The Tudor series continues through the eyes of Margaret Pole, Henry VIII’s aunt. Philippa Gregory may take some liberties with her history, but you can’t deny she’s a great story-teller and this is such a fascinating period in our past that you just want to gobble up every detail you can get your hands on.
I have enjoyed Slaughter’s previous books, but I’m not totally convinced by her new characters, Kate and Maggie, female detectives in 1970s Atlanta. I admire their grit and strength of character, but this detective story was a bit stretched and I found I didn’t care who’d killed why.
Luisa has failed her exams and is working as a TA in a primary school, wondering where her life. As things go downhill and Luisa loses every scrap of self-belief her grip on reality also begins to unravel. Thomas writes simply yet devastatingly and reminds me of Lesley Glaister which explains why I like her!
This story of a POW on the Burma Death railway is hard enough to read in itself without the added trauma of a doomed love affair. It deservedly won the Man Booker Prize.
This isn’t your average “true misery” story. Rachel Sontag’s father is a vicious, cruel control-freak and her mother hopelessly passive in response. Rachel’s struggle to disentangle herself from this nightmare family had me urging her on from page to page.
Plunged into poverty by the death of her feckless father, Frances and her mother are forced to take in lodgers. None of them could have foreseen the effect Leonard and Lilian Barber have on their prim, carefully-kept household. You know what you’re getting with Sarah Waters: another emotionally taut, historically detailed, passionate and fiercely original story.
A fascinating and deeply disturbing look at child murder through the centuries, asking how far we have come in dealing with these particularly distressing crimes and looking at the idea of childhood, innocence and moral purity as a whole.

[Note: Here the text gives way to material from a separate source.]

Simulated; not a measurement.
{"material": "Fm-3m Al(111) on R-3m YOF(0001)", "family": "metals on semiconductors and insulators", "design": {"substrate": "YOF", "film": "Al", "fit": 1}, "method": "One abrupt interface between two stoichiometric slabs in vacuum, at 0 K, with the film strained to the substrate. Indices are on the axes of each space group's standard setting. Each crystal was relaxed beforehand in r²SCAN+rVV10 in VASP. The learned potential PET-MAD ranked its faces and endings, and with D3 chose the arrangement, and but for magnetic metals and some other magnets set the film's thinning and inner displacements and each slab's far face, which DFT holds as they are. r²SCAN+rVV10 in our DFT code (PAW, 480 eV, dipole correction) relaxed up to 6 Å on each side of the interface, and the same atoms of each slab alone, for up to three pairs of endings. The values are those of the pair with the highest work of separation less the cost of its two cuts, which is the potential's less what the bare slabs gain in DFT. Band edges are those of the unstrained bulk crystals in HSE06, plus any spin–orbit shift from r²SCAN in VASP, lined up by the atoms' potentials in each slab's middle, and followed to the interface along any field there.", "check_against_measurements": {"summary": "The barriers were compared with published measurements on 249 pairs, whatever face was measured and with a pair's two barriers related by its measured gap, and were 0.45 eV off for electrons and 0.53 for holes (root mean square), with the largest misses on wide gaps. Their differences between two substrates under one metal beat predicting none, though for electrons only narrowly without the gaps of over 5 eV, but those between two metals on one substrate didn't: they were 0.44 eV off against 0.38, though 70% of those measured at 0.2 eV or more had the right sign. The works were compared with those of 62 pairs, mostly from liquid drops on ceramics or glass and then raised by 28% (the median by which the solid metals' calculated surface energies exceed their liquids' measured surface tensions), and were 0.76 J/m² too high on average, most of all on nitrides, SiC and diamond, and their differences were worse than predicting none (1.04 against 0.54 J/m²). The dipole is unchecked. Where two metals' barriers were calculated to differ by 0.65 eV or more, the measured difference was typically a third of that, so a ranking of metals is the calculation's, and may not hold in real contacts. The 25 electron barriers that were calculated at 0.6 eV or less, with 1.5 eV or more for holes, were 0.5 eV too low on average. About a fifth of the library was added after this comparison: most of its magnets, ordered alloys and semimetals, every crystal of over 24 atoms, and those with Pr, Nd or a noble gas. Eleven electron barriers with those metals, seven of them Cr's, were then 0.77 eV off, or 0.43 without Cr on BN, which was 2.2 eV too low. Three more were stopped unfinished.", "properties": {"electron barrier": {"bar": "missed, with an error in a change of substrate of 0.63 eV, against a bar of 0.40 and 1.31 for predicting no change", "least_change_taken_as_resolved": "0.65 eV"}, "hole barrier": {"bar": "missed, with an error in a change of substrate of 0.80 eV, against a bar of 0.40 and 1.71 for predicting no change", "least_change_taken_as_resolved": "0.8 eV"}}, "failed": {"a barrier's change between two metals on one substrate": "an error of 0.44 eV, against a bar of 0.40 and 0.38 for predicting no change", "work of separation": "an error in a change of 1.04 J/m², against a bar of 0.45 and 0.54 for predicting no change"}}, "known_limit": "Against measurements of liquid metals on crystals with a gap, this method's works of separation did worse than predicting no change. They are those of ideal, clean faces, and can be many times the measured ones, above all on diamond, SiC and nitrides. Our DFT code often warns that a k-mesh, which is shifted off Γ, lacks the crystal's symmetry. For 107 bulk crystals with that warning, the HSE06 gaps were within 0.1 eV of VASP's. Its effect on the slabs is untested.", "warnings": ["Nothing tests how far the two crystals would react in time, or whether this interface could be grown. Other faces, endings or oxygen contents can give very different values."], "substrate": {"formula": "YOF", "space_group": "R-3m", "lattice_lengths_A": [3.786, 3.786, 18.832], "face": "(0001)", "cells_in_the_ending": 1, "outer_planes_before_relaxing": "F, Y at 1.0 Å, O at 1.6 Å", "on_the_relaxed_bare_face": "each element's outermost atom lies at a depth of 0.0 Å for F, 1.1 Å for Y and 1.6 Å for O", "hse06_gap_eV": 6.66, "r2scan_rvv10_gap_without_spin_orbit_coupling_eV": 5.47, "spin_orbit_coupling_included": true, "bare_ionisation_energy_eV": 7.53, "bare_electron_affinity_eV": 0.87}, "film": {"formula": "Al", "space_group": "Fm-3m", "lattice_lengths_A": [3.978, 3.978, 3.978], "face": "(111)", "cells_in_the_ending": 1, "outer_planes_before_relaxing": "Al, Al at 2.3 Å", "note": "The lattice lengths are the unstrained crystal's, and the bare levels the strained film's.", "bare_work_function_eV": 4.19}, "fit": "7 cells of Al(111) on 4 of YOF(0001), with [3-1-2] along [1-210], in 49.7 Å² and 114 atoms; the film is strained by +1.8% and +1.8% in the plane and −1.2% along its normal", "values": {"electron_barrier_eV": 2.44, "hole_barrier_eV": 4.22, "work_of_separation_J_per_m2": 0.35, "shortest_distance_across_A": 1.92, "interface_dipole_eV": 0.87}, "standard_errors": {}, "definitions": {"electron_barrier_eV": "The substrate's conduction edge less the Fermi level.", "hole_barrier_eV": "The Fermi level less the substrate's valence edge.", "work_of_separation_J_per_m2": "The energy to part the interface into two relaxed slabs, with the film still strained.", "shortest_distance_across_A": "The shortest distance between an atom of the substrate and one of the film.", "interface_dipole_eV": "How far joining raises the film's levels against the substrate's, from where a common vacuum level puts them."}, "search": ["the learned potential PET-MAD, with D3's dispersion, relaxed 32 placings, and has a work of separation of 0.58 J/m² for this one", "YOF ends, before relaxing and in one cell of its face, in F, Y at 1.0 Å, O at 1.6 Å"], "other_endings": [], "bonding": "shortest distance across 1.92 Å (Al–F, the film's atom first); contacts within 1.17 times their covalent radii and 0.7 Å of both atoms' shortest: Al–F 2.0 per nm² at 1.92 Å", "structure": {"cell_A": [[7.572, 0.0, 0.0], [-3.786, 6.558, 0.0], [0.0, 0.0, 44.8]], "symbols": "F Y O O Y F F Y O O Y F F Y O O Y F F Y O O Y F F Y O O Y F F Y O O Y F F Y O O Y F F Y O O Y F F Y O O Y F F Y O O Y F F Y O O Y F F Y O O Y F Al Al Al Al Al Al Al Al Al Al Al Al Al Al Al Al Al Al Al Al Al Al Al Al Al Al Al Al Al Al Al Al Al Al Al Al Al Al Al Al Al Al", "substrate_atoms": 72, "positions_from_the_learned_potential_A": [[1.9, 1.1, 6.67], [0.0, 2.19, 7.73], [0.0, 0.0, 8.3], [0.0, 2.19, 9.99], [5.68, 3.28, 10.55], [1.89, 1.09, 11.61], [1.89, 3.28, 12.97], [1.89, 1.09, 14.01], [0.0, 2.19, 14.57], [1.89, 1.09, 16.28], [0.0, 2.19, 16.84], [0.0, 0.0, 17.89], [-0.02, 2.18, 19.3], [5.68, 3.27, 20.29], [1.89, 1.1, 20.86], [1.87, 3.28, 22.54], [1.91, 1.16, 23.1], [0.16, 2.43, 24.5], [0.0, 4.38, 6.67], [-1.89, 5.46, 7.73], [-1.89, 3.28, 8.3], [-1.89, 5.47, 9.99], [7.57, 0.0, 10.55], [0.0, 4.37, 11.61], [-0.0, 6.56, 12.97], [0.0, 4.37, 14.01], [-1.89, 5.46, 14.57], [-0.0, 4.37, 16.28], [-1.89, 5.46, 16.84], [-1.89, 3.28, 17.89], [-1.91, 5.46, 19.3], [0.0, 0.01, 20.3], [0.0, 4.38, 20.84], [-0.08, 6.54, 22.6], [0.02, 4.38, 23.07], [-1.92, 5.14, 24.52], [5.68, 1.1, 6.67], [3.79, 2.19, 7.73], [3.79, 0.0, 8.3], [3.79, 2.19, 9.99], [1.89, 3.28, 10.55], [5.68, 1.09, 11.61], [5.68, 3.28, 12.97], [5.68, 1.09, 14.01], [3.79, 2.19, 14.57], [5.68, 1.09, 16.28], [3.79, 2.19, 16.84], [3.79, 0.0, 17.89], [3.8, 2.2, 19.3], [1.89, 3.29, 20.26], [5.66, 1.06, 20.9], [-1.85, 3.26, 22.59], [5.62, 1.06, 23.11], [3.78, 2.19, 24.1], [3.79, 4.38, 6.67], [1.89, 5.46, 7.73], [1.89, 3.28, 8.3], [1.89, 5.47, 9.99], [3.79, 0.0, 10.55], [3.79, 4.37, 11.61], [3.79, 6.56, 12.97], [3.79, 4.37, 14.01], [1.89, 5.46, 14.57], [3.79, 4.37, 16.28], [1.89, 5.46, 16.84], [1.89, 3.28, 17.89], [1.91, 5.47, 19.29], [-0.02, 6.55, 20.26], [3.79, 4.39, 20.9], [0.05, 0.04, 22.68], [3.76, 4.35, 23.11], [1.86, 5.46, 24.11], [-2.44, 6.27, 38.13], [-0.83, 5.97, 35.84], [2.41, 0.97, 33.57], [-2.45, 6.28, 31.3], [-0.84, 5.94, 29.05], [2.42, 0.96, 26.87], [2.42, 5.34, 38.13], [4.04, 5.03, 35.84], [7.28, 0.03, 33.57], [2.41, 5.34, 31.3], [4.07, 5.01, 29.06], [7.26, 0.0, 26.89], [4.59, 3.46, 38.13], [-1.37, 3.15, 35.84], [-1.91, 4.72, 33.57], [4.58, 3.47, 31.3], [-1.34, 3.18, 28.99], [-1.94, 4.76, 26.4], [-0.28, 4.4, 38.13], [1.34, 4.09, 35.84], [0.79, 5.65, 33.57], [-0.29, 4.4, 31.3], [1.32, 4.07, 29.04], [0.75, 5.59, 26.81], [1.88, 2.53, 38.13], [3.5, 2.22, 35.84], [2.95, 3.78, 33.57], [1.87, 2.53, 31.3], [3.51, 2.22, 29.05], [2.95, 3.77, 26.84], [4.05, 0.65, 38.13], [5.66, 0.34, 35.84], [5.12, 1.9, 33.57], [4.04, 0.66, 31.3], [5.65, 0.34, 29.08], [5.16, 1.91, 26.82], [-0.82, 1.59, 38.13], [0.8, 1.28, 35.84], [0.25, 2.84, 33.57], [-0.83, 1.59, 31.3], [0.79, 1.3, 29.05], [0.27, 2.75, 26.4]], "relaxed_positions_A": [[1.9, 1.1, 6.67], [0.0, 2.19, 7.73], [0.0, 0.0, 8.3], [0.0, 2.19, 9.99], [5.68, 3.28, 10.55], [1.89, 1.09, 11.61], [1.89, 3.28, 12.97], [1.89, 1.09, 14.01], [0.0, 2.19, 14.57], [1.89, 1.09, 16.28], [0.0, 2.19, 16.84], [0.0, 0.0, 17.89], [-0.02, 2.18, 19.25], [5.68, 3.29, 20.31], [1.89, 1.11, 20.84], [1.9, 3.28, 22.52], [1.89, 1.14, 23.1], [-0.01, 2.18, 24.04], [0.0, 4.38, 6.67], [-1.89, 5.46, 7.73], [-1.89, 3.28, 8.3], [-1.89, 5.47, 9.99], [7.57, 0.0, 10.55], [0.0, 4.37, 11.61], [0.0, 6.56, 12.97], [0.0, 4.37, 14.01], [-1.89, 5.46, 14.57], [0.0, 4.37, 16.28], [-1.89, 5.46, 16.84], [-1.89, 3.28, 17.89], [-1.89, 5.47, 19.26], [0.01, -0.0, 20.31], [0.01, 4.37, 20.84], [-0.06, 6.53, 22.56], [0.03, 4.36, 23.1], [-1.89, 5.47, 24.48], [5.68, 1.1, 6.67], [3.79, 2.19, 7.73], [3.79, 0.0, 8.3], [3.79, 2.19, 9.99], [1.89, 3.28, 10.55], [5.68, 1.09, 11.61], [5.68, 3.28, 12.97], [5.68, 1.09, 14.01], [3.79, 2.19, 14.57], [5.68, 1.09, 16.28], [3.79, 2.19, 16.84], [3.79, 0.0, 17.89], [3.81, 2.18, 19.25], [1.89, 3.28, 20.27], [5.68, 1.09, 20.91], [-1.89, 3.35, 22.56], [5.68, 1.1, 23.13], [3.8, 2.18, 24.04], [3.79, 4.38, 6.67], [1.89, 5.46, 7.73], [1.89, 3.28, 8.3], [1.89, 5.47, 9.99], [3.79, 0.0, 10.55], [3.79, 4.37, 11.61], [3.79, 6.56, 12.97], [3.79, 4.37, 14.01], [1.89, 5.46, 14.57], [3.79, 4.37, 16.28], [1.89, 5.46, 16.84], [1.89, 3.28, 17.89], [1.89, 5.48, 19.25], [-0.01, 6.56, 20.31], [3.78, 4.37, 20.84], [0.06, -0.03, 22.56], [3.76, 4.36, 23.11], [1.89, 5.48, 24.04], [-2.37, 7.04, 38.31], [-0.75, 6.73, 36.02], [2.49, 1.73, 33.75], [-2.38, 7.04, 31.48], [-0.8, 6.71, 29.17], [2.43, 1.71, 26.91], [2.5, 6.1, 38.31], [4.11, 5.79, 36.02], [7.35, 0.8, 33.75], [2.49, 6.1, 31.48], [4.12, 5.79, 29.16], [7.31, 0.78, 26.9], [4.66, 4.23, 38.31], [-1.3, 3.92, 36.02], [-1.84, 5.48, 33.75], [4.65, 4.23, 31.48], [-1.32, 3.95, 29.17], [-1.88, 5.48, 26.4], [-0.21, 5.16, 38.31], [1.41, 4.86, 36.02], [0.86, 6.42, 33.75], [-0.22, 5.17, 31.48], [1.39, 4.86, 29.19], [0.81, 6.43, 26.9], [1.95, 3.29, 38.31], [3.57, 2.98, 36.02], [3.03, 4.54, 33.75], [1.94, 3.29, 31.48], [3.56, 2.99, 29.19], [3.01, 4.53, 26.9], [4.12, 1.42, 38.31], [5.74, 1.11, 36.02], [5.19, 2.67, 33.75], [4.11, 1.42, 31.48], [5.72, 1.11, 29.2], [5.17, 2.68, 26.9], [-0.75, 2.35, 38.31], [0.87, 2.05, 36.02], [0.32, 3.61, 33.75], [-0.76, 2.36, 31.48], [0.85, 2.05, 29.19], [0.28, 3.64, 26.91]], "largest_force_eV_per_A": 0.047}, "run_times": ["structure search with the learned potential PET-MAD and D3 (114 atoms): 200 s on 16 vCPUs (AMD EPYC).", "r²SCAN+rVV10 potentials and edges of a bulk crystal in our DFT code (6 atoms): 11 s on 16 vCPUs (AMD EPYC).", "HSE06 band edges of a bulk crystal in our DFT code (6 atoms): 9 s on 16 vCPUs (AMD EPYC).", "r²SCAN+rVV10 relaxation of a slab in our DFT code, 3 runs (42 to 114 atoms): 42 to 804 s each on 16 vCPUs (AMD EPYC, Intel Xeon).", "r²SCAN+rVV10 single point of a slab in our DFT code, 3 runs (42 to 114 atoms): 21 to 309 s each on 16 vCPUs (AMD EPYC, Intel Xeon)."]}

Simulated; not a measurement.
{"material": "Pm-3m VRh₃(111) on R-3m Ti₅Al₂C₃(0001)", "family": "joints between two conductors", "design": {"substrate": "Ti5Al2C3", "film": "VRh3", "fit": 1}, "method": "One abrupt interface between two stoichiometric slabs in vacuum, at 0 K, with the film strained to the substrate. Indices are on the axes of each space group's standard setting. Each crystal was relaxed beforehand in r²SCAN+rVV10 in VASP. The learned potential PET-MAD ranked its faces and endings, and with D3 chose the arrangement, and but for magnetic metals and some other magnets set the film's thinning and inner displacements and each slab's far face, which DFT holds as they are. r²SCAN+rVV10 in our DFT code (PAW, 480 eV, dipole correction) relaxed up to 6 Å on each side of the interface, and the same atoms of each slab alone, for up to three pairs of endings. The values are those of the pair with the highest work of separation less the cost of its two cuts, which is the potential's less what the bare slabs gain in DFT.", "check_against_measurements": {"summary": "The works were compared with published values for 30 pairs. The 6 pairs of solid elements, whose values rest on estimated surface energies, were 0.27 J/m² off (root mean square), but the 24 of a metal on a carbide, nitride or boride, mostly measured as liquid drops and then raised by 28% (the median by which the solid metals' calculated surface energies exceed their liquids' measured surface tensions), were 1.3 J/m² too high on average, and their differences hardly beat predicting none (1.15 against 1.26 J/m²). The work functions of 41 faces, nearly all of elements, were 0.31 eV off, and 0.11 eV too low on average. Works between other compounds, and the distance, are unchecked. About a fifth of the library was added after this comparison: most of its magnets, ordered alloys and semimetals, every crystal of over 24 atoms, and those with Pr, Nd or a noble gas.", "properties": {"work of separation": {"bar": "missed, with an error in a change of 1.18 J/m², against a bar of 0.45 and 1.44 for predicting no change", "least_change_taken_as_resolved": "1.45 J/m²"}, "contact potential": {"bar": "missed, with an error in a change of 0.41 eV, against a bar of 0.30 and 0.82 for predicting no change", "least_change_taken_as_resolved": "0.45 eV"}}}, "warnings": ["Nothing tests how far the two crystals would react in time, or whether this interface could be grown. Other faces, endings or oxygen contents can give very different values."], "substrate": {"formula": "Ti5Al2C3", "space_group": "R-3m", "lattice_lengths_A": [3.061, 3.061, 48.44], "face": "(0001)", "cells_in_the_ending": 1, "outer_planes_before_relaxing": "Ti, C at 1.1 Å, Ti at 2.4 Å", "on_the_relaxed_bare_face": "each element's outermost atom lies at a depth of 0.0 Å for Ti, 1.0 Å for C and 7.0 Å for Al", "bare_work_function_eV": 4.82}, "film": {"formula": "VRh3", "space_group": "Pm-3m", "lattice_lengths_A": [3.769, 3.769, 3.769], "face": "(111)", "cells_in_the_ending": 1, "outer_planes_before_relaxing": "VRh₃, VRh₃ at 2.2 Å", "on_the_relaxed_bare_face": "each element's outermost atom lies at a depth of 0.0 Å for Rh and 0.2 Å for V", "note": "The lattice lengths are the unstrained crystal's, and the bare levels the strained film's.", "bare_work_function_eV": 5.19}, "fit": "1 cell of VRh₃(111) on 3 of Ti₅Al₂C₃(0001), with [1-10] along [10-10], in 24.3 Å² and 54 atoms; the film is strained by −0.5% and −0.5% in the plane and +0.5% along its normal", "values": {"work_of_separation_J_per_m2": 5.51, "shortest_distance_across_A": 2.5, "contact_potential_eV": 0.37}, "standard_errors": {}, "definitions": {"work_of_separation_J_per_m2": "The energy to part the interface into two relaxed slabs, with the film still strained.", "shortest_distance_across_A": "The shortest distance between an atom of the substrate and one of the film.", "contact_potential_eV": "The film's work function less the substrate's, on the bare faces that join."}, "search": ["the learned potential PET-MAD, with D3's dispersion, relaxed 30 placings of 3 pairs of endings, and has a work of separation of 5.75 J/m² for this one", "Ti₅Al₂C₃ ends, before relaxing and in one cell of its face, in Ti, C at 1.1 Å, Ti at 2.4 Å", "VRh₃ ends, before relaxing and in one cell of its face, in VRh₃, VRh₃ at 2.2 Å"], "other_endings": ["in the same DFT with Ti₅Al₂C₃ ending in Al, Ti at 2.3 Å, which ranks 0.97 J/m² behind: contact potential +0.81 eV and work of separation 4.57 J/m², with a bare work function of 4.38 eV for Ti₅Al₂C₃ and Rh–Al nearest across (its joined cell's furthest atom, of Al, moved 0.40 Å)", "in the same DFT with Ti₅Al₂C₃ ending in Al, Ti at 2.3 Å, which ranks 0.98 J/m² behind: contact potential +0.90 eV and work of separation 4.53 J/m², with a bare work function of 4.29 eV for Ti₅Al₂C₃ and Rh–Al nearest across (its joined cell's furthest atom, of Al, moved 0.40 Å)"], "bonding": "shortest distance across 2.50 Å (Rh–Ti, the film's atom first); contacts within 1.17 times their covalent radii and 0.7 Å of both atoms' shortest: Rh–Ti 37.0 per nm² at 2.50–3.12 Å, V–Ti 12.3 per nm² at 3.06–3.07 Å", "structure": {"cell_A": [[0.0, 5.302, 0.0], [-4.591, -2.651, 0.0], [0.0, 0.0, 40.32]], "symbols": "Al Ti C Ti Al Ti C Ti C Ti Al Ti C Ti Al Ti C Ti C Ti Al Ti C Ti Al Ti C Ti C Ti V Rh Rh Rh V Rh Rh Rh V Rh Rh Rh V Rh Rh Rh V Rh Rh Rh V Rh Rh Rh", "substrate_atoms": 30, "positions_from_the_learned_potential_A": [[-1.52, 0.88, 6.68], [-3.06, -0.0, 8.91], [-3.06, 1.77, 10.07], [-1.53, 0.88, 11.21], [-3.06, 0.0, 13.46], [-1.53, 0.88, 15.74], [-3.06, 1.77, 16.82], [-3.06, 0.0, 18.11], [-1.53, 0.88, 19.42], [-3.08, 1.77, 20.5], [-3.06, 3.53, 6.68], [-4.59, 2.65, 8.91], [-4.59, -0.88, 10.07], [-3.06, 3.53, 11.21], [-4.59, -2.65, 13.46], [-3.06, -1.77, 15.74], [-4.59, -0.88, 16.82], [-0.0, 0.0, 18.11], [-3.06, 3.53, 19.4], [-4.58, -0.87, 20.5], [-4.59, 0.88, 6.68], [-1.53, 2.65, 8.91], [-1.53, 4.42, 10.07], [-4.59, 0.88, 11.21], [-1.53, 2.65, 13.46], [-0.0, 3.53, 15.74], [-1.53, 4.42, 16.82], [-1.53, 2.65, 18.11], [-0.0, 3.53, 19.38], [-1.52, 4.41, 20.49], [-1.53, 0.86, 33.48], [-3.83, -0.49, 33.64], [-3.82, 2.2, 33.64], [-1.57, 3.51, 33.64], [-3.07, 3.51, 31.61], [-0.77, 4.83, 31.47], [-0.77, 2.19, 31.47], [-3.08, 0.85, 31.47], [-0.0, 3.51, 29.25], [-2.3, 2.18, 29.31], [-2.3, -0.47, 29.31], [-0.01, 0.85, 29.31], [-1.54, 0.86, 27.22], [-3.8, -0.45, 27.13], [-3.87, 2.2, 27.13], [-1.54, 3.47, 27.13], [-3.07, 3.51, 24.86], [-0.88, 4.79, 24.97], [-0.68, 2.11, 24.97], [-3.05, 0.97, 24.97], [-0.01, 3.51, 22.98], [-2.11, 2.31, 22.72], [-2.52, -0.36, 22.72], [-0.01, 0.61, 22.71]], "relaxed_positions_A": [[-1.52, 0.88, 6.68], [-3.06, -0.0, 8.91], [-3.06, 1.77, 10.07], [-1.53, 0.88, 11.21], [-3.06, 0.0, 13.46], [-1.53, 0.88, 15.74], [-3.06, 1.77, 16.82], [-3.06, -0.0, 18.12], [-1.53, 0.88, 19.41], [-3.08, 1.77, 20.5], [-3.06, 3.53, 6.68], [-4.59, 2.65, 8.91], [-4.59, -0.88, 10.07], [-3.06, 3.53, 11.21], [-4.59, -2.65, 13.46], [-3.06, -1.77, 15.74], [-4.59, -0.88, 16.82], [-0.0, 0.0, 18.12], [-3.06, 3.53, 19.4], [-4.58, -0.87, 20.5], [-4.59, 0.88, 6.68], [-1.53, 2.65, 8.91], [-1.53, 4.42, 10.07], [-4.59, 0.88, 11.21], [-1.53, 2.65, 13.46], [0.0, 3.53, 15.74], [-1.53, 4.42, 16.82], [-1.54, 2.65, 18.12], [-0.0, 3.53, 19.4], [-1.53, 4.41, 20.5], [-1.54, 0.87, 33.52], [-3.83, -0.47, 33.68], [-3.83, 2.22, 33.68], [-1.57, 3.52, 33.68], [-3.08, 3.52, 31.65], [-0.78, 4.84, 31.51], [-0.78, 2.2, 31.52], [-3.09, 0.87, 31.52], [-0.01, 3.52, 29.29], [-2.31, 2.19, 29.35], [-2.31, -0.45, 29.35], [-0.02, 0.87, 29.35], [-1.55, 0.88, 27.24], [-3.82, -0.44, 27.18], [-3.87, 2.21, 27.18], [-1.55, 3.49, 27.18], [-3.07, 3.52, 24.82], [-0.88, 4.82, 25.01], [-0.71, 2.13, 25.01], [-3.06, 0.97, 25.01], [-0.01, 3.53, 23.01], [-2.11, 2.33, 22.73], [-2.52, -0.33, 22.73], [-0.01, 0.64, 22.73]], "largest_force_eV_per_A": 0.012}, "run_times": ["structure search with the learned potential PET-MAD and D3 (54 atoms): 181 s on 16 vCPUs (AMD EPYC).", "r²SCAN+rVV10 relaxation of a slab in our DFT code, 7 runs (24 to 54 atoms): 46 to 130 s each on 16 vCPUs (AMD EPYC).", "r²SCAN+rVV10 single point of a slab in our DFT code, 7 runs (24 to 54 atoms): 27 to 448 s each on 16 vCPUs (AMD EPYC, Intel Xeon)."]}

I really enjoyed this honest, forthright and fascinating memoir. Jean Trumpington has worked as a land girl, a code-cracker at Bletchley Park, in advertising, and then embarked on a political career. She’s interesting and witty.
A family tragedy forces an Irish priest to confront at the abuse committed by his friends and colleagues in the Church. Like The Narrow Road… I found this very difficult to read but it is a masterful study of what it is to be human and fallible.
Captured by the Japanese in WW2, Urquhart survived the Bridge over the Kwai and then was put on a prison ship which was promptly torpedoed. He then worked in a mine near Nagasaki, ten miles from where the bomb was then dropped. The guy has more lives than a cat and writes in a very matter-of-fact manner which makes his story ever the more incredible.
I hope some of these books give you vivid pictures which stay in your mind’s eye long after it’s closed.